Woodpigeon casserole







Cook Time

130-135 Min


  • 2 pig’s trotters
  • 25g/1oz butter
  • 1 tablespoon vegetable oil
  • 4 woodpigeon
  • 12 pickling onions
  • 1 carrot, diced
  • 1 celery stick, diced
  • 100g/4oz streaky back bacon, cut into strips
  • 1 cinnamon stick
  • 1 bay leaf
  • 2 sprigs of fresh thyme
  • 1 1⁄2 tablespoons plain flour
  • 16 prunes, pitted
  • 2 sprigs of fresh flat-leaf parsley
  • 300ml/10fl oz red wine
  • salt and freshly ground black pepper
  • Put the trotters in a pan and cover with water. Bring to the boil, cover and simmer for 1 hour, skimming off any scum that rises to the surface. Reserve the liquid and trotters.
  • Melt the butter and oil in a flameproof casserole dish. Quickly brown the pigeons, then remove and reserve. Add the onions, carrot, celery and bacon to the pan with the cinnamon, bay leaf and thyme.

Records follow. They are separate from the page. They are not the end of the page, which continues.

compound  symmetry  case  functional  remark  calculated band-gap energy [eV]  measured
Hf2ZrN2  R3m, rhombohedral  -  TPSS  -  0.00  -
TiIr2Au  P4/mmm  on the lattice of TiIr2Cu  optB88-vdW  -  0.00  -
Sn4CdTe5  I4  on the lattice of Sn4GeTe5  LDA  -  0.00  -
CdHgZn2S4  R3m, rhombohedral  ε_[11-20] = -1.5%, uniaxial  DD-r²SCANH  -  1.96  -
Sc4In2YN7  R3m  -  HISS  -  2.31  -
MgWRh2  P4/mmm  +4.5% biaxial strain in the (100) plane  LDA  -  0.00  -
Ca6ZrSe8  Fm-3m, cubic  biaxial ε_∥ = -0.75%, (001) plane  TASK  -  2.74  -
half-Heusler HfPtGe  F-43m  at 10 GPa  LDA (VWN)  -  1.25  -
PN2F5  Immm, orthorhombic  -  HSE06+D3(BJ)  -  9.43  -
TaTi2SiC4  P3m1, trigonal  -  LDA  -  0.00  -
MgAu2Al  P6_3/mmc, hexagonal  -  SOGGA  -  0.00  -
Rb2TeO2F4  C2/m, monoclinic  -  r²SCAN  -  3.89  -
ZrSe2 (zirconium diselenide)  R-3m, rhombohedral  -  HSE06+D3  -  0.94  ZrSe2 (phase not stated): band gap 1.2 eV (single crystal, 298 K, indirect, E perpendicular to c, optical transmission)
TaRe  Pm-3m, cubic  -  HSE06  -  0.00  -
CaMg2PAs  P3m1, trigonal  -  TASK  -  2.44  -
Ge5SSe2Te2  R3m, rhombohedral  -  HSE06  -  0.43  -
GaAlB2N4  R3m, rhombohedral  biaxial ε_∥ = +1%, (0001) plane  HSE06  -  4.10  -
Ba2Au4ZnGaIn2  C222  -1% biaxial strain in the (001) plane  HSE12s  -  0.00  -
Sn5SSe3Te  R3m, rhombohedral  ε_[0001] = -1.5%, uniaxial  LAK  -  0.00  -
Sn2Cd3Se2Te3  R3m, rhombohedral  fixed Sn2Ge3Se2Te3 cell  HSE06  -  0.00  -
Mg2CdTe2Se  Cmc2_1, orthorhombic  -  HSE06  -  2.69  -
Nb2V3Fe  R-3m, rhombohedral  +3% biaxial strain parallel to (0001), zero out-of-plane strain  HSE06  -  0.00  -
Rb2NaMgF6  Fm-3m  -  PBEsol  -  0.00  -
ordered AlAs0.2Sb0.8  R3m, rhombohedral  external pressure of 1 GPa  HSE06  -  1.11  -
NaAg3SiSe4  P-43m, cubic  -  HISS  -  1.94  -
Mo2CGe  R3m, rhombohedral  -  HSE06  -  0.00  -
Cs2SnCd2Te4  C2/m, monoclinic  fixed Rb2SnCd2Te4 cell  r²SCAN  -  1.02  -
epsilon-cobalt monosilicide  -  ε_[111] = -1.5%, uniaxial  HSE06  -  0.00  -
BaO2 (barium peroxide)  Cmcm, orthorhombic  ε_[010] = -2.4%, uniaxial  HSE06  -  4.26  -
Cr2FeAl  Pmmm, orthorhombic  biaxial ε_∥ = +2.4%, (001) plane  r²SCAN  doubtful  0.00  -
Cu4Zn2SiGeSe5S3  P1, triclinic  -  HSE12  -  2.04  -
Ba2AgAs  Fm-3m, cubic  -  PBE0  -  1.01  -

{"formula": "AlRu", "sg": "P63/mmc", "xc": "vdW-DF-cx", "density of states within about 0.2 eV of the Fermi level [states/eV per atom]": 0.568, "mean Fermi velocity [10⁵ m/s]": 5.637}
{"formula": "Hg₃Sb₂", "sg": "P3̄m1, #164", "xc": "DFT (PBE)", "density of states within about 0.2 eV of the Fermi level [states/eV per atom]": 0.439}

r2SCAN predicts that a (2 1 0) slab of Ir5Mg2GeB2 in P4/mbm (top layer Mg, then Mg and Ir3Ge) has a work function of 4.52 eV.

{"compound": "monoclinic Ag5Sn", "space_group": "#5", "system": "(100)-plane biaxial strain: -3%", "method": "r²SCAN", "theoretical band-gap energy [eV]": 0.00}
{"compound": "monoclinic CsKBe2Br6", "space_group": "#8", "system": "(100)-plane biaxial strain: -1.5%", "method": "r²SCAN", "lattice parameter a [Å]": 14.29, "lattice parameter b [Å]": 7.310, "c lattice constant [Å]": 6.075, "mass density [g/cm3]": 3.505, "average distance from each atom to its closest neighbor [Å]": 2.421, "shortest bond length from Br to its first coordination sphere [Å]": 2.142}
{"compound": "trigonal WHfTiO6", "space_group": "#149", "method": "PET-OMat-S (machine-learned potential)", "lowest q = 0 optical phonon frequency ν_opt (minus sign if imaginary) [cm-1]": 60.35}
{"compound": "trigonal MgPb2Se3", "space_group": "#164", "system": "(0001)-plane biaxial strain: +2.4%", "method": "GGA-PBEsol", "theoretical band-gap energy [eV]": 0.34}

formula; space group; case; theory; remark; theoretical band gap [eV]; measured
Al1 As1 In2 P2; #156; biaxial ε∥ = +1%, (0001) plane; r2SCAN; -; 1.39; -
Mg1 Pb2 S1 Se2; #44; +1.5% [100] uniaxial strain; PBEsol; -; 0.53; -
MgSnSe2; P3m1; -; HSE06; -; 1.77; -
Ge1 Si2; #141; +2% [100] uniaxial strain; TASK; -; 0.70; -
Al1 Ga3 Sb4; #38; -; PBEsol; -; 0.17; -
Cu2CdSnS2Te2; Fmm2; at 1 GPa; v2-sregTM; -; 0.00; -
Cr1 Mo3 V4; #69; -; HISS; -; 0.00; -
TiAuZn4; P6/mmm; on the lattice of ZrAuZn4; rMS-RPBEl; doubtful: the cell isn't fully relaxed; 0.00; -
LiAlSe₂ (lithium aluminum selenide); #164; -; r2SCAN; -; 2.33; LiAlSe2 (Pna21): band gap = 3.6 eV (powder, optical band gap)
Al3 Bi1 In1 P3; #156; pressure: 4.5 GPa; HSE06; doubtful; 0.25; -
Au1 C2 Nb4 Zn1; #187; at the lattice parameters of Nb₄AuAlC₂; r2SCAN; -; 0.00; -
Pb3 S4 Se1 Sn2; #160; biaxial ε∥ = +0.8%, (0001) plane; HLE17; -; 0.81; -
Cu2 O2 Sr1; #141; +1% [001] uniaxial strain; HSE06; -; 3.18; unstrained Cu2 O2 Sr1 (tetragonal, I41/amd): band gap = 3.3 eV (direct)
Mg3RhCd2; P4/mmm; -; HSE03; -; 0.00; -
Al1 Ga1 N1 P1; #1; -; mBEEF; -; 0.00; -
Au1 Br1 Cs2; #63; at the lattice parameters of Cs₂AuCl; HSE06; -; 1.11; -
InGaV2O8; C2/m; -; PBEsol+DMFT; -; 3.87; -
Mg5 Y1; #65; under +2.4% shear between [001] and [100]; HSE06; -; 0.00; -
1T-platinum diselenide; #164; +1% [112̄0] uniaxial strain; HSE06+D3(BJ); doubtful: it relaxed to a cell whose proportions differ from the given one's by over 8%; 0.00; PtSe2 (1T, P-3m1): band gap = 0.62 eV (film, bilayer, scanning tunneling spectroscopy)
Ga1 In2 N4 Y1; #6; -; GW (G₀W₀@PBEsol); -; 1.39; -
ZnPd2Cu; Fm-3m; on the lattice of MgPd2Cu; HISS+SOC; -; 0.00; -
Al1 Ga1 N2; #160; pressure: 2 GPa; DD-r2SCANH; -; 4.71; -
Ge3 Rh1 Y1; #107; -; HSE06; -; 0.00; -
B1 Ga2 In1 P4; #160; under biaxial strain of +1% in the (0001) plane, other dimensions fixed; GW (G₀W₀@HSE06); -; 1.05; -
Mo1 Nb1 Ni1 Ta1; #216; at the lattice parameters of TaNbMoRh; MS2; -; 0.00; -
Mg4 S1 Se3; #8; -; revM11; -; 8.51; -
Ta2 Ti1 W1; #5; -; HSE06; -; 0.00; -
Co1 Mo1 W2; #40; -; LDA; -; 0.00; -
Ag1 Pt1 Zr1; #107; -; OFR2; -; 0.00; -
Ag1 Al1 C4 N4; #215; -; HSE06; -; 5.50; -
wolframite-type nickel molybdate; -; under biaxial strain of +2% in the (010) plane, other dimensions fixed; HSE12s; not the ground state; 3.89; unstrained NiMoO4 (P2/c): band gap = 1.7 eV (polycrystal, 295 K, optical reflectance edge)
Ga1 Ge1 S1; #12; -; r2SCAN0; doubtful; 1.46; -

Simulation summary

## Sc3Mn2Si3 (Cmcm), double counting: fixed, kelvin: 600
PBEsol+DMFT at 600 K with a fixed double counting results
magnetic-ion contribution to the states at the poorer edge of the DMFT gap (0 if there is no gap or a wide band sets it): 0.0 %

## Ag2 Ge1 Ra1 S4 (I222, #23)
GGA-PBEsol results
calculated VBM–CBM gap: 0.60 eV

## K2Se3 (potassium selenide) (Cmc21, #36)
r²SCAN+rVV10 results
atomic volume: 29.9 A^3/atom
lab value: volume 30.89 Å³/atom (diffraction)

## Bi2 Cl1 I1 Se2 (P21/m, #11)
r²SCAN+D3 results
theoretical density: 6.51 g/cc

DFT results

| formula | space group | case | experiment | method | remark | result |
|---|---|---|---|---|---|---|
| SiPb | P63mc | on the lattice of SiIn | - | vdW-DF | - | density of states within about 0.2 eV of the Fermi level 0.197 states/eV per atom; mean Fermi velocity 4.199 10⁵ m/s |
| Na3LiO2 | Pn-3m | - | - | hybrid DFT (HSE06) | - | calculated band gap 4.00 eV |
| Al3GaAs4 | P-43m | +4.5% biaxial strain in the (111) plane, other dimensions held | unstrained Ga0.25Al0.75As (alloy, F-43m): band gap = 2.0 eV (300 K, indirect, Schottky barrier photoresponse) | PBEsol+D3(BJ) | - | calculated band gap 0.38 eV |
| cubic CsPbBr3 | Pm-3m | +1.5% shear strain between [110] and [001] | - | CHGNet 0.3.0+D3(BJ) (machine-learned potential) | without LO-TO splitting | highest zone-center phonon frequency 117 cm⁻¹ |
| ZrTiWC | P-6m2 | - | - | DFT-LDA | - | calculated band gap 0.00 eV |
| CuAu-ordered Ga0.5Al0.5N | - | - | - | DFT (PBEsol) | - | calculated smallest direct gap 2.798 eV |
| rhombohedral Na6CSe | #166 | - | - | PET-OMat-S (machine-learned potential) | - | formation energy 0.14 eV per atom |
| orthorhombic Ga | #64 | under biaxial strain of -1.5% in the (001) plane | unstrained Ga (Cmce): volume = 19.59 Å³/atom (diffraction) | BLYP | - | volume 22.1 Å³ per atom |
| CaSn3Se2S2 | P4/mmm | -2% biaxial strain in the (001) plane | - | DFT-LDA | - | volume 23.4 Å³ per atom |
| trigonal ordered HfS0.5SeTe0.5 | #156 | sheared by +2.25% between the [11-20] and [0001] axes | - | PBE+D3(BJ) | - | energy relative to the unstrained cell 0.539 meV/atom; shear stress 0.316 GPa |
| tetragonal KMnBi intermetallic | #129 | - | - | DFT (PBEsol) | - | calculated smallest direct gap 0.573 eV |
| TaReS2Te2 | P-6m2 | - | - | rev-vdW-DF2 | - | calculated band gap 0.00 eV |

First-principles data

Formula  Symmetry  Functional  Net moment [μB/atom]
CsRb2Ag3As2  No. 166  r2SCAN+rVV10  0.00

Stir to coat with the fat, then reduce the heat, cover and sweat gently for 10 minutes. Sprinkle with the flour and stir.
  • Return the pigeons to the pan, together with the trotters, prunes, parsley, wine and 600ml/1pt of the reserved cooking liquid. Season lightly with salt and pepper. Bring to the boil, cover and simmer gently, turning the pigeons occasionally, for 45–60 minutes, until tender. Serve hot.